◆ Activity ◆
Restate, word for word, the lines from the opening line of the data through the line containing "Cr2WP3(11-20) surface in", both included, and nothing else.

◆ Data records ◆
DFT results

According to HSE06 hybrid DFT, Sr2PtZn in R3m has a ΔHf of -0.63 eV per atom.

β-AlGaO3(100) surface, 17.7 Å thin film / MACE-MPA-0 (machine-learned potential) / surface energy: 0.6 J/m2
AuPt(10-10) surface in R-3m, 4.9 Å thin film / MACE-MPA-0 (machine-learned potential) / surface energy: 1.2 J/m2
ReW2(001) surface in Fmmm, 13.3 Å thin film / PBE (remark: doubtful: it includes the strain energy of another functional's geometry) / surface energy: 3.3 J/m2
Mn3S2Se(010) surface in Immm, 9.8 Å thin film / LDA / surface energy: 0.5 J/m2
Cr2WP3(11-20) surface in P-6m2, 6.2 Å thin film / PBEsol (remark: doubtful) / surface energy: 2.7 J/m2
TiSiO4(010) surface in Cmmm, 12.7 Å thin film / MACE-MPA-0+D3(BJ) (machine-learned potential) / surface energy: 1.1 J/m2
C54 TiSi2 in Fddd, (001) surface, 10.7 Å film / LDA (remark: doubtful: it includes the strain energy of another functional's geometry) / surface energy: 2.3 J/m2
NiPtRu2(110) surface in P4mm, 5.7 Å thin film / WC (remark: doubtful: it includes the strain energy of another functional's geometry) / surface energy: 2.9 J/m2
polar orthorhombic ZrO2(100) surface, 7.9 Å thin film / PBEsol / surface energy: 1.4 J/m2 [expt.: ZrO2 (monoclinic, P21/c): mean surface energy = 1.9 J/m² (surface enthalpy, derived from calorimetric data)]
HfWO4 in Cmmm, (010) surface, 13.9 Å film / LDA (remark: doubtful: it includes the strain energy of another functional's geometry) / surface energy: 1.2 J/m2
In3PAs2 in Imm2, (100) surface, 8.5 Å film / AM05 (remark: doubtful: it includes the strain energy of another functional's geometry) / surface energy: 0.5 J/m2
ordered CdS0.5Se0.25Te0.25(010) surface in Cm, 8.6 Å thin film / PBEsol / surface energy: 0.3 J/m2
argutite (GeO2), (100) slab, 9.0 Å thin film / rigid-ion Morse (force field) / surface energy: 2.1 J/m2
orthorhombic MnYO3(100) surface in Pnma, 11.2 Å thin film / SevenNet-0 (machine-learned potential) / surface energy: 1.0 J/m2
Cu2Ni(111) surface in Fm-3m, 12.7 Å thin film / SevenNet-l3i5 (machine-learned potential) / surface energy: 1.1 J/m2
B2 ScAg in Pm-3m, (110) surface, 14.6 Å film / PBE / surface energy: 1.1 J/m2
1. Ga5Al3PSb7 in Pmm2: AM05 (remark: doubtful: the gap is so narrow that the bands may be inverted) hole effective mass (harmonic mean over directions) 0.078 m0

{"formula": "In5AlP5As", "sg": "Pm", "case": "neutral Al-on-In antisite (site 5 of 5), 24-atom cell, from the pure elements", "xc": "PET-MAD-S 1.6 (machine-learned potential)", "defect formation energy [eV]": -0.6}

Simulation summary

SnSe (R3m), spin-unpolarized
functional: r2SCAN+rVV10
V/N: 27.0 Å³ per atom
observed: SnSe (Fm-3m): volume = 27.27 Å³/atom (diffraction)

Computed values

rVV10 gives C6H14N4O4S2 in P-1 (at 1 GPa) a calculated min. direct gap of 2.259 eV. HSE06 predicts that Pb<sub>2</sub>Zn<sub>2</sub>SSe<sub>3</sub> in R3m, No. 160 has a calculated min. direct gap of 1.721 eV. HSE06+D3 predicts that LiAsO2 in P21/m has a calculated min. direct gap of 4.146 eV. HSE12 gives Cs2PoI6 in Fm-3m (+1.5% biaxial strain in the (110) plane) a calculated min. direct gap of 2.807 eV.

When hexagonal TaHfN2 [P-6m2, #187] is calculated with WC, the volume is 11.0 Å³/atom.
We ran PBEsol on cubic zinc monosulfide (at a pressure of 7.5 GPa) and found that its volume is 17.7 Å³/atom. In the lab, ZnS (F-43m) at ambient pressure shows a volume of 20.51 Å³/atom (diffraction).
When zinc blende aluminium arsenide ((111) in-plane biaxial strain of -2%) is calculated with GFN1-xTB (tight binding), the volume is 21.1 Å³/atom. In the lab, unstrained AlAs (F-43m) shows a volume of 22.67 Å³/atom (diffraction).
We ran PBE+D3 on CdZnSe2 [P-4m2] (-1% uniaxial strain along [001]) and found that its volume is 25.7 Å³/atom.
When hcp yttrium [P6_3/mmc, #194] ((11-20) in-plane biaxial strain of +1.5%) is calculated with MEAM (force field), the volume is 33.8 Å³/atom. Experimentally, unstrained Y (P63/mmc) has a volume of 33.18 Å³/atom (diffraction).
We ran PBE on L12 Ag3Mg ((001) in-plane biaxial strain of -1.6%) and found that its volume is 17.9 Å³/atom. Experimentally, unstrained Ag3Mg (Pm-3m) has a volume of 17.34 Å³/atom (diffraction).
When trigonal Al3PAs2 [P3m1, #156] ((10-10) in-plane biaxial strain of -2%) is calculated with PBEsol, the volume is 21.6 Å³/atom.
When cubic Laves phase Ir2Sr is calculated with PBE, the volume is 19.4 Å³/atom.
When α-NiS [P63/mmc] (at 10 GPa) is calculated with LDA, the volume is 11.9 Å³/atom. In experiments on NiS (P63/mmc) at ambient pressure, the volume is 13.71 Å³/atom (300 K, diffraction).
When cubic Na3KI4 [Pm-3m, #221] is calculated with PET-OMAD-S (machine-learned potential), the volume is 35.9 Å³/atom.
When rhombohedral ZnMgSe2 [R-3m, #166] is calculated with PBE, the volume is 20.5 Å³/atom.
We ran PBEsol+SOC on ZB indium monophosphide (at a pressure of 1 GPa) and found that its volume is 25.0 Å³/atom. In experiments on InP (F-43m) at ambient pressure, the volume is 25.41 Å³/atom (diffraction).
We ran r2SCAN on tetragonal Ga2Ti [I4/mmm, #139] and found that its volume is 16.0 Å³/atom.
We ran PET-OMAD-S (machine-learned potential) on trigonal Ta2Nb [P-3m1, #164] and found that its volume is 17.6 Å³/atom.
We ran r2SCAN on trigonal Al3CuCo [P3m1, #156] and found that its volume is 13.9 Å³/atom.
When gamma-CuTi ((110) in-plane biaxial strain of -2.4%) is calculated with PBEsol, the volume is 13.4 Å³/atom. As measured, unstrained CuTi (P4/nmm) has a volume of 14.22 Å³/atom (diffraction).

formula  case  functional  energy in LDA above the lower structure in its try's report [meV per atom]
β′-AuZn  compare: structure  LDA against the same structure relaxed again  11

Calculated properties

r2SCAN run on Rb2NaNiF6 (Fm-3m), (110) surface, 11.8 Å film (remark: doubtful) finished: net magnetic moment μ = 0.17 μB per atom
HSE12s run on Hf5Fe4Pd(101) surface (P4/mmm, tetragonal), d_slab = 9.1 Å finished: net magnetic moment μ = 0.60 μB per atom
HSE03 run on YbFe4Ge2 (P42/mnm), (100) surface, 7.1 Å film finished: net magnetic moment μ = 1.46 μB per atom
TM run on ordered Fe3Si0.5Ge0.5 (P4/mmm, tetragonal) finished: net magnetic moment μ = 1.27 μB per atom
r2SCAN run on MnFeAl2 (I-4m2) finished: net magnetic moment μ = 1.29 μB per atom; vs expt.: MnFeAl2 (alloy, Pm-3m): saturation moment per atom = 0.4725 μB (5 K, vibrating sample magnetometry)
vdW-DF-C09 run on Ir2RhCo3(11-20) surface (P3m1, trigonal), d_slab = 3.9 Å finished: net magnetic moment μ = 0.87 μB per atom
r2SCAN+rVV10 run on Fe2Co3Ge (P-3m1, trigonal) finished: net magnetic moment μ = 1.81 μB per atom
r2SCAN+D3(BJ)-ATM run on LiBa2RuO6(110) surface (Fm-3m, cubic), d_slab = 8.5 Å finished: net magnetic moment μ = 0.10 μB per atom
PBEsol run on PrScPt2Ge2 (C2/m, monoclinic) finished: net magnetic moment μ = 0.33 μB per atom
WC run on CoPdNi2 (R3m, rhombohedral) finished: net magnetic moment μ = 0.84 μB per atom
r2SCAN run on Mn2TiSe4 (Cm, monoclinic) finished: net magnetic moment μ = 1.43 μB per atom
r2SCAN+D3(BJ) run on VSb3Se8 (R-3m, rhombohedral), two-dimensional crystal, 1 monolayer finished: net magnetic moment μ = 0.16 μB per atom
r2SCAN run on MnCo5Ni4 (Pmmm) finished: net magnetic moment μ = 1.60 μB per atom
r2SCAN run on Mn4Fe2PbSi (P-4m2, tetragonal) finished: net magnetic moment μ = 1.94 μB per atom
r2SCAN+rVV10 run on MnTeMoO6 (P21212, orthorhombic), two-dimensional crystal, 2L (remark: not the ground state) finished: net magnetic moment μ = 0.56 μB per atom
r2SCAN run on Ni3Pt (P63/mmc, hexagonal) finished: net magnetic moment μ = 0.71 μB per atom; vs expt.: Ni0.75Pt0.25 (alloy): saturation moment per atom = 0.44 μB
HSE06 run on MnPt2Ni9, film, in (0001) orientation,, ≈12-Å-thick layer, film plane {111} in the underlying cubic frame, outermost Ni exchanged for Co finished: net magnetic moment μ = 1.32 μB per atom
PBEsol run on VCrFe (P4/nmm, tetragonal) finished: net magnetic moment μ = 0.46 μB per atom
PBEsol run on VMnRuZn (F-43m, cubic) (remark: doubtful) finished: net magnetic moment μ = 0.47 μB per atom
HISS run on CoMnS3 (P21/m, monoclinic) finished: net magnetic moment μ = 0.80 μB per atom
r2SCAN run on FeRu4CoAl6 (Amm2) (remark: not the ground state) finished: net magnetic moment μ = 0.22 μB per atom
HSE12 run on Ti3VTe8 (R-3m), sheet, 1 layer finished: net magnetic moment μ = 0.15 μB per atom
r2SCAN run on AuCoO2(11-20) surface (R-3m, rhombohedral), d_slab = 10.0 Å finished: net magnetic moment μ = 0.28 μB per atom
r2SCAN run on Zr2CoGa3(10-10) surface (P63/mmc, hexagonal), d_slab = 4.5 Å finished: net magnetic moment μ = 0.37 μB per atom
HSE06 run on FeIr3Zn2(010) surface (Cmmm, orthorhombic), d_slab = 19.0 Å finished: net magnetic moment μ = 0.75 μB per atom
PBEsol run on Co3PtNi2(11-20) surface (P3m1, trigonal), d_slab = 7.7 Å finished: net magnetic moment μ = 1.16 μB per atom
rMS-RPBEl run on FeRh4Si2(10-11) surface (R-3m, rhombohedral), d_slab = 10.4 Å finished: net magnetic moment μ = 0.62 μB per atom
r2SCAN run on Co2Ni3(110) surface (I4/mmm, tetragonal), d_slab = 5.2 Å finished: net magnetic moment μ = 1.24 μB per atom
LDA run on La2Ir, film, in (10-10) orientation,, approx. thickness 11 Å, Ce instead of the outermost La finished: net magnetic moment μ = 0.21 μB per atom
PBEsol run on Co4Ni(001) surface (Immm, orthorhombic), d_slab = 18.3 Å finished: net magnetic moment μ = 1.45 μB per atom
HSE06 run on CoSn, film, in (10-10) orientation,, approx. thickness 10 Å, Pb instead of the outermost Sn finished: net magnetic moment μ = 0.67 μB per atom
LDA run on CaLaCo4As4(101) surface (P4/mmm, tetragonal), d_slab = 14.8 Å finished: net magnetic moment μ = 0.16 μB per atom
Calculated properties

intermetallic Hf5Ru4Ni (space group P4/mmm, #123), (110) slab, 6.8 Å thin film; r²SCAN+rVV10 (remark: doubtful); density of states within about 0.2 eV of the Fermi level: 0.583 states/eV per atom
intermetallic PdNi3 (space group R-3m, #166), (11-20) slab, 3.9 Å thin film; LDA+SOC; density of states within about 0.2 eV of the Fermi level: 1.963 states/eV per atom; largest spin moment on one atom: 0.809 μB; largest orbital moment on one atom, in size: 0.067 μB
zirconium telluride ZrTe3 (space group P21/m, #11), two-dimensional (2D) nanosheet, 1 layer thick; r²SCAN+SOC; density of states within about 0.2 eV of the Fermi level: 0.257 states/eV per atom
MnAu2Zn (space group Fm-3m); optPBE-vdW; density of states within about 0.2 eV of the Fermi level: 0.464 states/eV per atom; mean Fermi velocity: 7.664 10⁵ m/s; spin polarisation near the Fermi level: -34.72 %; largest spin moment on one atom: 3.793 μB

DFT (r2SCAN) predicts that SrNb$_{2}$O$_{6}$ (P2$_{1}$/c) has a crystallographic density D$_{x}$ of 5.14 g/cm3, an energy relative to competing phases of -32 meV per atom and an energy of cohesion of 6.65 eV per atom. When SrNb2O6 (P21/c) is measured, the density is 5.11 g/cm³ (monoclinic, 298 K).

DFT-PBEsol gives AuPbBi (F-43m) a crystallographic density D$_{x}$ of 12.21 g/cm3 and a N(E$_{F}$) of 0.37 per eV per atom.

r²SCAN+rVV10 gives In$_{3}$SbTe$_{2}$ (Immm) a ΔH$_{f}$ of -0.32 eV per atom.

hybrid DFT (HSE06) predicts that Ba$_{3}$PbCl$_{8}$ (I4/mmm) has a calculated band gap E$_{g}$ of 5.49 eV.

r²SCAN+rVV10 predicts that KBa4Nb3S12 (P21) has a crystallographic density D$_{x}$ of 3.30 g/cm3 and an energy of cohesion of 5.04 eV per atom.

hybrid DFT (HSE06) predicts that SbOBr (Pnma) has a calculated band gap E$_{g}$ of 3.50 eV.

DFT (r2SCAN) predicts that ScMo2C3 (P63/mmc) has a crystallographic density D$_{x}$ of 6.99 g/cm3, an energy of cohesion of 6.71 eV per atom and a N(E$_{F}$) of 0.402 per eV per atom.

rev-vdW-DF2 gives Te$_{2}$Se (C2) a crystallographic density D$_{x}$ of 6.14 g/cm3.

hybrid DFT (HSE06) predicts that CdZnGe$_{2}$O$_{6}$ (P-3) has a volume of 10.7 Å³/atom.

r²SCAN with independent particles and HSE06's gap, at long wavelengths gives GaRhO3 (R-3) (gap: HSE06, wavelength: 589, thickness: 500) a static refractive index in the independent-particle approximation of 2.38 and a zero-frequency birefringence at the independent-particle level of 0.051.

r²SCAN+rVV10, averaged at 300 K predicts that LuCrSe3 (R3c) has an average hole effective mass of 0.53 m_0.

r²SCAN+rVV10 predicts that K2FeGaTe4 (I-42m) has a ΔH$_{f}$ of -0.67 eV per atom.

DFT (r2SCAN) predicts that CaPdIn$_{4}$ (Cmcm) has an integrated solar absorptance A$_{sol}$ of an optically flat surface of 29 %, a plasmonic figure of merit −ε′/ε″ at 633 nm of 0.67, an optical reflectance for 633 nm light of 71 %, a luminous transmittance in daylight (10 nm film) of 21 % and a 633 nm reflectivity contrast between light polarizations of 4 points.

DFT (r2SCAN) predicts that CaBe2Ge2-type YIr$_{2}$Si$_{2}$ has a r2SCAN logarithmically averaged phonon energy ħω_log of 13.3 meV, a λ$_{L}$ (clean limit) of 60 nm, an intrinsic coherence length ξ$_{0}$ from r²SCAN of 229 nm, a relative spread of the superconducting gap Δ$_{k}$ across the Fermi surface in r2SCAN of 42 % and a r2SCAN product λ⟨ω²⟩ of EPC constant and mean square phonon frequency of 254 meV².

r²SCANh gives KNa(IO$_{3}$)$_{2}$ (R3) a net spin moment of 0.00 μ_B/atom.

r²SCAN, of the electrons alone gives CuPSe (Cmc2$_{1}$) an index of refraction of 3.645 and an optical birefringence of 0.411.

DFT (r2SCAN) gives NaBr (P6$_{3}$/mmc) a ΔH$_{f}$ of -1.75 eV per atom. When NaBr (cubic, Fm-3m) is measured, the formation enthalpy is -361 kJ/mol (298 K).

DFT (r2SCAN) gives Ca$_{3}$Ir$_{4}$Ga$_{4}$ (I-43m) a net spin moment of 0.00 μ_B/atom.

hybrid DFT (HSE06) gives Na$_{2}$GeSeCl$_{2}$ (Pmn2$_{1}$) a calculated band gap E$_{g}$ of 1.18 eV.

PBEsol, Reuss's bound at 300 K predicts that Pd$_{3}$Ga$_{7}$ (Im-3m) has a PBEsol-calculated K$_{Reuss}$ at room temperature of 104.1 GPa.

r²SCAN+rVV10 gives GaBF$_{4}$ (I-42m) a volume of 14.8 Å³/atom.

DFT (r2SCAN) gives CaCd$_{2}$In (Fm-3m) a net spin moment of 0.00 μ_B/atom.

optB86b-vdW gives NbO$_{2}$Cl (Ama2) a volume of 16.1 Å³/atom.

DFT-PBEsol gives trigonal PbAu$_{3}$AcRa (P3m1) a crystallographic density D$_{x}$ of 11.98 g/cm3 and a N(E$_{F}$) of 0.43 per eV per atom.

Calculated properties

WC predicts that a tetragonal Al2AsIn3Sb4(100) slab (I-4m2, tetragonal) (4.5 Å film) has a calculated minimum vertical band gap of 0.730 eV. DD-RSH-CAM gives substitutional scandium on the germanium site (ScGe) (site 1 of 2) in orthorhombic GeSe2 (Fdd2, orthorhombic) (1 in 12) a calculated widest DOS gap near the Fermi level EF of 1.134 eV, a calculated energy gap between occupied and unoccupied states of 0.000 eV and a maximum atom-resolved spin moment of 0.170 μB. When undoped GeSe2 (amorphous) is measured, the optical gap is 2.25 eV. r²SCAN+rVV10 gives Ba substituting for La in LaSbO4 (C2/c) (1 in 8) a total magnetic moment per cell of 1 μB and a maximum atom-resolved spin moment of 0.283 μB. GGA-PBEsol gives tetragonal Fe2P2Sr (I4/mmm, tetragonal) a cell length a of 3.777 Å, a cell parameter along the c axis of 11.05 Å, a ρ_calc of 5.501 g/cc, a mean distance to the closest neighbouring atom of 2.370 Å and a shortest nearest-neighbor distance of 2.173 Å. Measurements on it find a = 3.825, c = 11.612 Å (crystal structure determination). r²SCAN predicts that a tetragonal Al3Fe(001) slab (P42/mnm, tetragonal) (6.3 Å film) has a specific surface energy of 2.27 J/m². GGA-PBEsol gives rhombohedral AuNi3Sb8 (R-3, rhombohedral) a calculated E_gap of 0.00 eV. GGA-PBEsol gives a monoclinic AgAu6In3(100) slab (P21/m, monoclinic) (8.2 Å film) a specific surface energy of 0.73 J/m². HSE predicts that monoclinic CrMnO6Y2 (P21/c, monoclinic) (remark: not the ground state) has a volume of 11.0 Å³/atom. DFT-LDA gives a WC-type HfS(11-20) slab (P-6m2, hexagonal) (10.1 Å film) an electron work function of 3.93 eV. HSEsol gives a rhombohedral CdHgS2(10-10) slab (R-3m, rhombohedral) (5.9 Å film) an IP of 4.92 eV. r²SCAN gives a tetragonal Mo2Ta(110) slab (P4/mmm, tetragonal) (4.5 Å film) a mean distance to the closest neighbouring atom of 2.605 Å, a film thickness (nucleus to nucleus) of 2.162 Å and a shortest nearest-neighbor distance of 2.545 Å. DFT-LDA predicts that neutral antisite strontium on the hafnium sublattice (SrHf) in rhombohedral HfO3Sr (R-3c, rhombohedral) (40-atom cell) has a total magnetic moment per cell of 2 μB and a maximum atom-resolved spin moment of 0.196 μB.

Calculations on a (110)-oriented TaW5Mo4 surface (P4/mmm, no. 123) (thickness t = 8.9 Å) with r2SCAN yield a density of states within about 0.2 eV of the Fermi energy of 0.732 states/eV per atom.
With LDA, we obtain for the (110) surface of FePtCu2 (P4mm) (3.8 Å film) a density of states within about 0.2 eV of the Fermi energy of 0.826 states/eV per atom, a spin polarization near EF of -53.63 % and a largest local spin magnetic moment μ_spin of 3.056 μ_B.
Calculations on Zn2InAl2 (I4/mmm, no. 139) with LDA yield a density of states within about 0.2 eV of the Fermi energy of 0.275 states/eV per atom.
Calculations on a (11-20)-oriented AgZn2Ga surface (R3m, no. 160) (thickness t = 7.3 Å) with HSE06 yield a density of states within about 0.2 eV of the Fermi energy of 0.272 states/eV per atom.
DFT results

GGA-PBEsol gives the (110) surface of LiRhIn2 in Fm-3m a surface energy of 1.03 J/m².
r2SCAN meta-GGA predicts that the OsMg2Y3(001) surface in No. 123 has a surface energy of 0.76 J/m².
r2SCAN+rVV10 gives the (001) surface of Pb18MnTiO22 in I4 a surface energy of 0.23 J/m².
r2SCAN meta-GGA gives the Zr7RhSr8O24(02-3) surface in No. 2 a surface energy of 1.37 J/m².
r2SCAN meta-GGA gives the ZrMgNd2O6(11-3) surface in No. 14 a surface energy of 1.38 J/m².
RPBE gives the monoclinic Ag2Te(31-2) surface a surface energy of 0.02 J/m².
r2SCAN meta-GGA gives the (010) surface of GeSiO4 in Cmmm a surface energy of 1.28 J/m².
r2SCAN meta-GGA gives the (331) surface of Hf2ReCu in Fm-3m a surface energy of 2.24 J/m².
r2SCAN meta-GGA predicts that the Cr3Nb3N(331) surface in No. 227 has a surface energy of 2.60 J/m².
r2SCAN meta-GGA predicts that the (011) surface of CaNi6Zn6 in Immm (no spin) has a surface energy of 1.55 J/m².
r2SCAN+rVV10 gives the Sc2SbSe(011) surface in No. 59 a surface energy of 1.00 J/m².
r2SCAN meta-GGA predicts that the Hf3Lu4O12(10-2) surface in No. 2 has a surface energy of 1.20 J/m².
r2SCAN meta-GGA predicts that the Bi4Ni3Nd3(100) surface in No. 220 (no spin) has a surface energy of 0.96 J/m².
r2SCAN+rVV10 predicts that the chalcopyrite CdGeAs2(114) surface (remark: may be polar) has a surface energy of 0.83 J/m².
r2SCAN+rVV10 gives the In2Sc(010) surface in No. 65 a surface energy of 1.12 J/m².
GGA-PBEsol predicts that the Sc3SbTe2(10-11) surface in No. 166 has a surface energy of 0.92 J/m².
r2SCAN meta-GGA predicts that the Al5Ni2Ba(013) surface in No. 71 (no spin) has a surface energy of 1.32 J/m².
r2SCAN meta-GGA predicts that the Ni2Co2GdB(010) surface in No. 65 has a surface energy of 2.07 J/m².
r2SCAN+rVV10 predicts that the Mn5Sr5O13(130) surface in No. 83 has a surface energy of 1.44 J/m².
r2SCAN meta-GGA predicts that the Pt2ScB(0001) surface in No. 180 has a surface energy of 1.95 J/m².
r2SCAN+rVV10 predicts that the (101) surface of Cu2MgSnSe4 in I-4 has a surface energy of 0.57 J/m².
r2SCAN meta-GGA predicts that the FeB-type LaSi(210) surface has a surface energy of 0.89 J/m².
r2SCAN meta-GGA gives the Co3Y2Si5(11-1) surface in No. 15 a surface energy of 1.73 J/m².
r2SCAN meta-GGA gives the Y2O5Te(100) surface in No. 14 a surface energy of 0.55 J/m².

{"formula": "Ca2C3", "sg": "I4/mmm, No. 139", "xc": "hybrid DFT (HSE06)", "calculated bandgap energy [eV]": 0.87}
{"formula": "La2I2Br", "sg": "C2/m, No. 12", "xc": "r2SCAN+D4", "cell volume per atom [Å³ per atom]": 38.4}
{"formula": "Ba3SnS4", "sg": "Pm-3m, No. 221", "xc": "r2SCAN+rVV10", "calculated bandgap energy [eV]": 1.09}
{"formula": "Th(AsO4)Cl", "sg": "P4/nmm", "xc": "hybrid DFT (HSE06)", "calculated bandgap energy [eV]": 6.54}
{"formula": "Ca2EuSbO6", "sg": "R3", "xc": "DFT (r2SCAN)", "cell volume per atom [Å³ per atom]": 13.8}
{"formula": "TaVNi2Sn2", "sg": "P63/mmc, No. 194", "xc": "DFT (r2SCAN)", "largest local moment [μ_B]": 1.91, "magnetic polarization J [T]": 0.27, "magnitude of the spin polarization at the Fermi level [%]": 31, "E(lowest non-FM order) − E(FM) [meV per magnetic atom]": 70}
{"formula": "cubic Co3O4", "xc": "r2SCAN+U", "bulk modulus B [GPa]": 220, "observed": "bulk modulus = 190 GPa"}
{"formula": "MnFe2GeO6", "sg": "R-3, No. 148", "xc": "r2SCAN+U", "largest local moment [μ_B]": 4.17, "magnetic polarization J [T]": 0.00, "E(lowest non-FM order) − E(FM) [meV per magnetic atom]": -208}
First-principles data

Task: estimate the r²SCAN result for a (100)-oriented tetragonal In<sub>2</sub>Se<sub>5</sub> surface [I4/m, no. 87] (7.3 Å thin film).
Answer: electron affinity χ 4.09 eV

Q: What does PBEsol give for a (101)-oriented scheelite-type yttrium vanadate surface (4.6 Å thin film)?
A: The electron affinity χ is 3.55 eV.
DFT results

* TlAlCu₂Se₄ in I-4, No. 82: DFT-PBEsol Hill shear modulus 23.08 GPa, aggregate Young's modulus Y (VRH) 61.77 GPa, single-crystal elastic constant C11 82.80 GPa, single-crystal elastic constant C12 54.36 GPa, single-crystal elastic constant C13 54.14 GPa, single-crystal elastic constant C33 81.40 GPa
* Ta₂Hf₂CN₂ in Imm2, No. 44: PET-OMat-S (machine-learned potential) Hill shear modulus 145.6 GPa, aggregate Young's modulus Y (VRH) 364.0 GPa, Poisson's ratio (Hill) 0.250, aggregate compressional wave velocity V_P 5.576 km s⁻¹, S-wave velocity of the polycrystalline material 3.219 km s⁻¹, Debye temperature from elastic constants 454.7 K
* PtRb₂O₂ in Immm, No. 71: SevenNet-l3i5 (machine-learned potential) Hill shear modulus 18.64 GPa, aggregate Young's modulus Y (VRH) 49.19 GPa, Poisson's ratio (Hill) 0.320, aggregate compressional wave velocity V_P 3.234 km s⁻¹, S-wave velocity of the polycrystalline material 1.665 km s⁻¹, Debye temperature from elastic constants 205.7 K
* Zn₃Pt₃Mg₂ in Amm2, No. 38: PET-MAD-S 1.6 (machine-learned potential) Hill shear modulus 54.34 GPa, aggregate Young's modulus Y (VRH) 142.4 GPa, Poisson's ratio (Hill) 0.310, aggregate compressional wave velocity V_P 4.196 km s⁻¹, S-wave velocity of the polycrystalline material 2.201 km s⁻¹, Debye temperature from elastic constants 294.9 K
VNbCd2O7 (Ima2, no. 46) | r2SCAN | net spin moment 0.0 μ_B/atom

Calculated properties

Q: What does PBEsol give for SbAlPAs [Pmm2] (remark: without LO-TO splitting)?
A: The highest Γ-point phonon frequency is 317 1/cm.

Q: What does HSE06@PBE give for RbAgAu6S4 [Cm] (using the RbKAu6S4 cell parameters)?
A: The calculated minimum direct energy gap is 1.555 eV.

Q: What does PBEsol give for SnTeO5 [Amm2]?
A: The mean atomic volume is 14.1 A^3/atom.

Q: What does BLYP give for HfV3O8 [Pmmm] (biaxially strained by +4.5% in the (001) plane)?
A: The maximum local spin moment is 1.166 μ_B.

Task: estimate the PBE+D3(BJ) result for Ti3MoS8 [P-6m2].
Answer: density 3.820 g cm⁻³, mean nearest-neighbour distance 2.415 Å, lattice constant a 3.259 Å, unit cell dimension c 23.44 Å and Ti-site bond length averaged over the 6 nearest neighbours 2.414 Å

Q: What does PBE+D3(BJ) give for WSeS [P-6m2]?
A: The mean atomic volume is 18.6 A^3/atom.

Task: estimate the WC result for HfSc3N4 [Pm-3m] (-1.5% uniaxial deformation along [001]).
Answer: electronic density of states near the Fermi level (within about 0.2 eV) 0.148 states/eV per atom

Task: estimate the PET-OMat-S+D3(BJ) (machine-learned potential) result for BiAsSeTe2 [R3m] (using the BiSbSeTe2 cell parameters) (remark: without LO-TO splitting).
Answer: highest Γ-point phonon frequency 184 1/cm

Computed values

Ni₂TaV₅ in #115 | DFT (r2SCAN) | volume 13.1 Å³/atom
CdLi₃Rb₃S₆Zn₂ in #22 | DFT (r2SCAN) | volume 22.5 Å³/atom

◆ Written response ◆
DFT results

According to HSE06 hybrid DFT, Sr2PtZn in R3m has a ΔHf of -0.63 eV per atom.

β-AlGaO3(100) surface, 17.7 Å thin film / MACE-MPA-0 (machine-learned potential) / surface energy: 0.6 J/m2
AuPt(10-10) surface in R-3m, 4.9 Å thin film / MACE-MPA-0 (machine-learned potential) / surface energy: 1.2 J/m2
ReW2(001) surface in Fmmm, 13.3 Å thin film / PBE (remark: doubtful: it includes the strain energy of another functional's geometry) / surface energy: 3.3 J/m2
Mn3S2Se(010) surface in Immm, 9.8 Å thin film / LDA / surface energy: 0.5 J/m2
Cr2WP3(11-20) surface in P-6m2, 6.2 Å thin film / PBEsol (remark: doubtful) / surface energy: 2.7 J/m2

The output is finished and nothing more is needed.